Motivation of Explicit Memory

Our motivation comes from how humans think before they act: they can reason on past experiences to generate appropriate behavior in new situations. We want to equip our robots with similar abilities. Imagine training a robot to play four different Atari games: Asteroids, Asteroids Deluxe, Space Invaders, and Space Invaders II (As shown in below). Asteroids Deluxe is a sequel to Asteroids that introduces new boss fights and enemies, similarly, Space Invaders II is a sequel to Space Invaders. For a robot to play these four games, it must actively store what it has learned in memory and choose the appropriate strategy for each game. Throughout training, the robot's memory module continuously processes and updates relevant game information, allowing it to make informed decisions and adapt its strategies.

intro
Illustrating how a robot can use its memory to guide its playing strategy.

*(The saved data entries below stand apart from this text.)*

O hopping along O-Si⁴⁺-O in amorphous SiO2, model D (around 40: Si-O-Si 123° and 128°)
functional: HSE06 (CP2K, on relaxed structures)
energy change in the hop: 1.31 eV
migration barrier: 2.71 eV

As for Si in plane 5 (site 1, with 1 Ge and 3 Si as neighbours) at a contact of amorphous Ti0.33(Si,Ge)0.67 on Si0.5Ge0.5, sample 4
functional: r²SCAN (our DFT code, unrelaxed)
segregation energy from the bulk: -0.0882 eV
shift of the electron barrier: -0.737 eV

interstitial S in the amorphous film of an a-Ti0.50(Si,Ge)0.50/Si0.5Ge0.5 contact (site 1, 3 Ge and 2 Si neighbors, sample 1)
functional: PET-MAD (a learned potential, unrelaxed)
segregation energy from the bulk: 1.18 eV

O adsorbed on monolayer Zn on Ir(111)
functional: r²SCAN (VASP)
O adsorption energy at 1/4 ML: -2.12 eV
O adsorption energy from 1/4 to 1/2 ML: -1.62 eV
O adsorption energy from 1/2 to 1 ML: 0.481 eV
change in work function at 1/4 ML: 0.68 eV
upright O vibration at 1/4 ML: 431 cm⁻¹

O* on strained Ni(111) (ε = +7%)
functional: PET-MAD (a learned potential)
O adsorption energy at 1/4 ML: -3.86 eV
O adsorption energy from 1/4 to 1/2 ML: -3.23 eV
O adsorption energy from 1/2 to 1 ML: -1.83 eV
upright O vibration at 1/4 ML: 469 cm⁻¹

a Σ5(310) grain boundary in Mo with S in hole 3
functional: LDA (SIESTA, on a learned potential's structure, single-ζ)
specific resistance: 1.191 fΩ m²

a-Ti0.50Si0.50/Si interface model 9 with B_Si in plane 4 (site 1, 4 Si in the first shell)
functional: r²SCAN (VASP, relaxed)
segregation energy from the bulk: -0.984 eV
shift of the electron barrier: 0.530 eV
volume added by the dopant: -12.5 Å³

a Σ11(113) grain boundary in Cu with C in hole 1 and C in hole 2
functional: PET-MAD (a learned potential)
segregation energy per defect: 0.321 eV
boundary energy: 1.32 J/m²
excess volume: 1.19 Å

O-segregated Σ11(113) GB of Cu (3× cell, interstitial position 1)
functional: PET-MAD (a learned potential)
segregation energy per defect: -0.675 eV
boundary energy: 0.00298 J/m²
excess volume: 0.307 Å

As for Si in plane 4 (site 2, with 4 Si as neighbours) at a contact of amorphous Co0.50Si0.50 on Si, sample 2
functional: a tunnelling model on HSE06 + SOC
log10 of the contact resistivity in Ω cm²: -9.40

a-Ti0.50Si0.50/Si interface model 14 with Sb_Si in plane 5 (site 4, 4 Si in the first shell)
functional: PET-MAD (a learned potential, unrelaxed)
segregation energy from the bulk: -0.216 eV

a (11-23) grain boundary in Ru with S in hole 2
functional: PET-MAD (a learned potential)
segregation energy per defect: -1.81 eV
boundary energy: 0.573 J/m²
excess volume: 0.579 Å

Si⁰ → Si²⁺ → O hop of Se in Si(001)/SiO2 interface model B (entry 30, d_Si-Si = 2.37 Å, θ_Si-O-Si = 143°, strain ε = +1.0%, q = +1)
functional: PET-MAD (a learned potential)
energy change in the hop: 1.83 eV
migration barrier: 2.32 eV

a-Ti0.50Si0.50/Si interface model 14 with Se_Si in plane 3 (site 4, 4 Si in the first shell)
functional: PET-MAD (a learned potential, unrelaxed)
segregation energy from the bulk: -0.946 eV

Mo Σ3(111) grain boundary with C at interstitial site 1 (3-fold supercell)
functional: r²SCAN
segregation energy per defect: -2.42 eV
boundary energy: 1.31 J/m²
excess volume: 0.347 Å
specific resistance: 0.7812 fΩ m²

Σ13(510) GB of Mo (V_Mo at the tightly packed site)
functional: r²SCAN
segregation energy per defect: -2.94 eV
boundary energy: 2.01 J/m²
excess volume: 0.218 Å
specific resistance: 0.5854 fΩ m²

DFT-r2SCAN gives ScHfZnIn (No. 99) a compression modulus of 94 GPa.
DFT-r2SCAN predicts that La2Zr3Zn2 (No. 160) has a compression modulus of 63 GPa.
r2SCAN+rVV10 gives C7H15NaO7Te (P21) a compression modulus of 19 GPa.
DFT-r2SCAN predicts that Sr2Mn3As2O2 (No. 139) has a compression modulus of 70 GPa.
DFT-r2SCAN gives Eu2In (Pnma) a compression modulus of 26 GPa.
DFT-r2SCAN predicts that LaMgRuIn3 (Pmma) has a compression modulus of 70 GPa.
DFT-r2SCAN gives Ag3VS4 (No. 31) a compression modulus of 58 GPa.
DFT-r2SCAN predicts that In2Ge2O7 (Fd-3m) has a compression modulus of 229 GPa.
DFT-r2SCAN predicts that Y2RuAl3 (No. 194) has a compression modulus of 104 GPa.
DFT-r2SCAN gives Sc6Co16Si7 (No. 225) a compression modulus of 161 GPa.
DFT-r2SCAN predicts that Ag2CuRhF6 (No. 14) has a compression modulus of 91 GPa.
DFT-r2SCAN gives Cr2S3 (P-31c) a compression modulus of 74 GPa.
- FeCo₆Pd (space group P3m1): PBEsol bulk modulus 222 GPa
- Al₃GaS₂Se₄ (space group P1): PET-MAD-S 1.6 (machine-learned potential) bulk modulus 33 GPa
- TaV₃Ga₂C₂ (space group P3m1): PBEsol bulk modulus 192 GPa
- InGaSe2 (space group P4/mmm): MACE-MPA-0 (machine-learned potential) bulk modulus 49 GPa
- FePt₂Ni (space group I-4m2): EAM (force field) bulk modulus 217 GPa
- Ca₅Ir₃O₁₂ (space group P-62m): SevenNet-l3i5 (machine-learned potential) bulk modulus 108 GPa
- CaHgO₂ (space group C2/m): r²SCAN bulk modulus 77 GPa
- Zr₂TiC₂ (space group C2/m): PET-OMat-S (machine-learned potential) bulk modulus 156 GPa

We ran DFT-PBEsol on MgCuZn (Imma) (+1.6% biaxial strain in the (001) plane, other dimensions held) and found that its density of states N(E) averaged over approximately EF ± 0.2 eV is 0.248 states/eV per atom, its E(ε) − E(0) is 4.527 meV/atom and its average of the two in-plane principal stresses (tension taken as positive) is 3.138 GPa.

We ran DFT (LDA) on a freestanding sheet of Al₂SeS and found that its electron affinity is 4.11 eV.

We ran GLLB-SC on Cd₂ZnS₂Se (Imm2, orthorhombic) (+3% strain applied along the [100] axis) and found that its calculated band gap is 2.23 eV.

We ran PET-OMat-S (machine-learned potential) on GaAlAsSb (R3m, rhombohedral) (uniaxially strained by +2% along [0001], zero transverse strain) and found that its lowest optical-branch frequency at the BZ center (negative for an imaginary mode) is 60.33 cm⁻¹.

When V₂TaTiC₄ (P2/c, monoclinic) ((100) plane strained biaxially by +0.75%) is calculated with GFN1-xTB (tight binding) (remark: doubtful: it relaxed to a cell whose proportions differ from the given one's by over 8%), the atomic volume is 8.4 Å^3/atom.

Decision Transformer with Working Memory

Memory Update

To store incoming information and blend it with existing memory, we calculate an erasing vector, \(\epsilon^e\), and an adding vector, \(\epsilon^a\). The erasing vector erases the current memory, while the adding vector controls information flow to the memory. We use the attention mechanism for this. First, we map memory and input information to query, key, and value vectors: \(\hat{Q}=M\hat{W}^q\), \(\hat{K}=E\hat{W}^k\), and \(\hat{V}=E\hat{W}^v\), where \(\hat{W}^q\), \(\hat{W}^k\), and \(\hat{W}^v\) are parameters. Next, we calculate the writing strength, \(\beta = \text{softmax}\Big(\frac{\hat{Q}\hat{K}^T}{\sqrt{d}}\Big)\).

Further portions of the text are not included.